**Activity list**:
**A.** Please list every government body named in the blog post on the Marcellus Shale moratorium.
**B.** According to the blog post on the Marcellus Shale moratorium, what milestone does the post mark for its blog?

**Source extract**:
Mountainkeeper Comes Off the Mountain to Frolic with Some Far Out Folks
This is our 100th post at the EID Marcellus blog, a terrific milestone indeed, but one made infinitely more satisfying by the subject – the defeat of the attempt by the Catskill Mountainkeeper and its gloomy band of anti-gas special interest allies to extend New York State’s moratorium on natural gas development in the Marcellus Shale.
Such development demands hydraulic fracturing and has been on hold while New York has been finishing up its Supplemental Generic Environmental Statement as a foundation for new regulations that will allow drilling to go forward. Governor Cuomo has told his Department of Environmental Conservation to get the job done but the Mountainkeeper gang of bluebloods from Lew Beach and Woodstock got the General Assembly to pass a moratorium extension and they were desperately hoping the New York Senate would sign on, thereby further delaying things.
They lost and now they have come down off the mountain to regroup. Take a look at the message they are sending out (emphasis and “no symbol” are both ours): Whether these communities are “showing that it can be done” remains to be seen as none of these local laws and ordinances have been successfully defended against legal challenges. Indeed, they are being promoted by two wacky groups that have no track records of success. The Catskill Mountainkeeper’s descent into use of such disreputable tactics says a lot about where things stand. The anti-gas special interests are increasingly desperate and throwing everything they’ve got against the wall in hopes some of it, any of it, will stick, but none of it is. Hence, the shrillness increases.
Let’s take a look at the two groups promoting these ridiculous local laws and ordinances that fly in the face of state law in both New York and Pennsylvania. The flakier of the two (it’s very hard to choose) is the Community Environmental Legal Defense Fund (CELDF), which proudly says the following about itself:
The Legal Defense Fund has now become the principal advisor to activists, community groups, and municipal governments struggling to transition from merely regulating corporate harms to stopping those harms by asserting local, democratic control directly over corporations.
It’s anti-capitalist, socialistic mission having been forthrightly declared, the CELDF proceeds to offer model local laws and ordinances that supposedly allow municipalities to do such things as:
- Nullify the USA Patriot Act (Federal legislation).

**Extracted material**:

crystal & theory & remark & electron barrier from the first layer into the second [eV] \\
\hline
Ga$_{0.1875}$Al$_{0.8125}$As/Al$_{0.5625}$In$_{0.4375}$As heterojunction on a (001) In$_{0.9375}$Al$_{0.0625}$As substrate & ML-HSE06 with spin–orbit coupling & this method failed a lab check & -0.10 \\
# Learned estimates of DFT results for materials that may not exist (not first-principles results)

Sc(0001) on top of NiGe(011) (MnP type) was studied in ML-r²SCAN+rVV10 (remark: this method failed a lab check), where its interfacial work of separation equals 3.5 J m⁻².
Na(110) on top of RuB$_{2}$(110) (ruthenium diboride type) was studied in ML-r²SCAN+rVV10 (remark: this method failed a lab check), where its interfacial work of separation equals 1.8 J m⁻².
NiAl(110) on top of MoC(10$\bar{1}$0) (tungsten carbide type) was studied in ML-r²SCAN+rVV10 (remark: this method failed a lab check), where its interfacial work of separation equals 3.9 J m⁻².
Cr(110) on top of NiSi$_{2}$(110) (fluorite type) was studied in ML-r²SCAN+rVV10 (remark: this method failed a lab check), where its interfacial work of separation equals 3.9 J m⁻².
Within ML-r²SCAN+rVV10, Nb(110) on top of VN(001) (rock salt type) (remark: this method failed a lab check) is found to have an interfacial work of separation of 3.0 J m⁻².
Within ML-r²SCAN+rVV10, Pt(001) on top of MoO$_{2}$($\bar{1}$01) (tugarinovite type) (remark: this method failed a lab check) is found to have an interfacial work of separation of 1.6 J m⁻².
Au(111) on top of Sn-terminated Zr$_{2}$SnC(0001) (211 MAX type) was studied in ML-r²SCAN+rVV10 (remark: this method failed a lab check), where its interfacial work of separation equals 2.2 J m⁻².
Within ML-r²SCAN+rVV10, Na(110) on PdCoO2(01−12) (delafossite structure) (remark: this method failed a lab check) is found to have an interfacial work of separation of 1.8 J m⁻².
Within ML-r²SCAN+rVV10, Fe(110) on top of Li$_{2}$O(110) (antifluorite type) (remark: this method failed a lab check) is found to have an interfacial work of separation of 1.5 J m⁻².
Within ML-r²SCAN+rVV10, Mg(0001) on top of ReO$_{3}$(110) (rhenium trioxide type) (remark: this method failed a lab check) is found to have an interfacial work of separation of 2.9 J m⁻².
Mo(110) on top of C-terminated W$_{2}$C(110) (ζ-Fe2N type) was studied in ML-r²SCAN+rVV10 (remark: this method failed a lab check), where its interfacial work of separation equals 4.4 J m⁻².
Co(0001) on top of Al-terminated Nb$_{2}$AlC(0001) (211 MAX type) was studied in ML-r²SCAN+rVV10 (remark: this method failed a lab check), where its interfacial work of separation equals 4.1 J m⁻².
Crystal; Space group; Theory; Result
Cs2Mo3Te4; Pm-3m; ML-r2SCAN; high-frequency dielectric constant ε∞ (r2SCAN) 8.7
Zn4ZrO6; R-3c; ML-r2SCAN; high-frequency dielectric constant ε∞ (r2SCAN) 4.34
SrAgAlF6; P-31c; ML-HSE06; high-frequency relative permittivity 2.06
Na3TmSi2O7; P6_3/mmc; ML-HSE06; high-frequency relative permittivity 2.47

**Answers to each task**:
**A.**
- Department of Environmental Conservation
- General Assembly
- New York Senate

**B.** It is the 100th post at the EID Marcellus blog.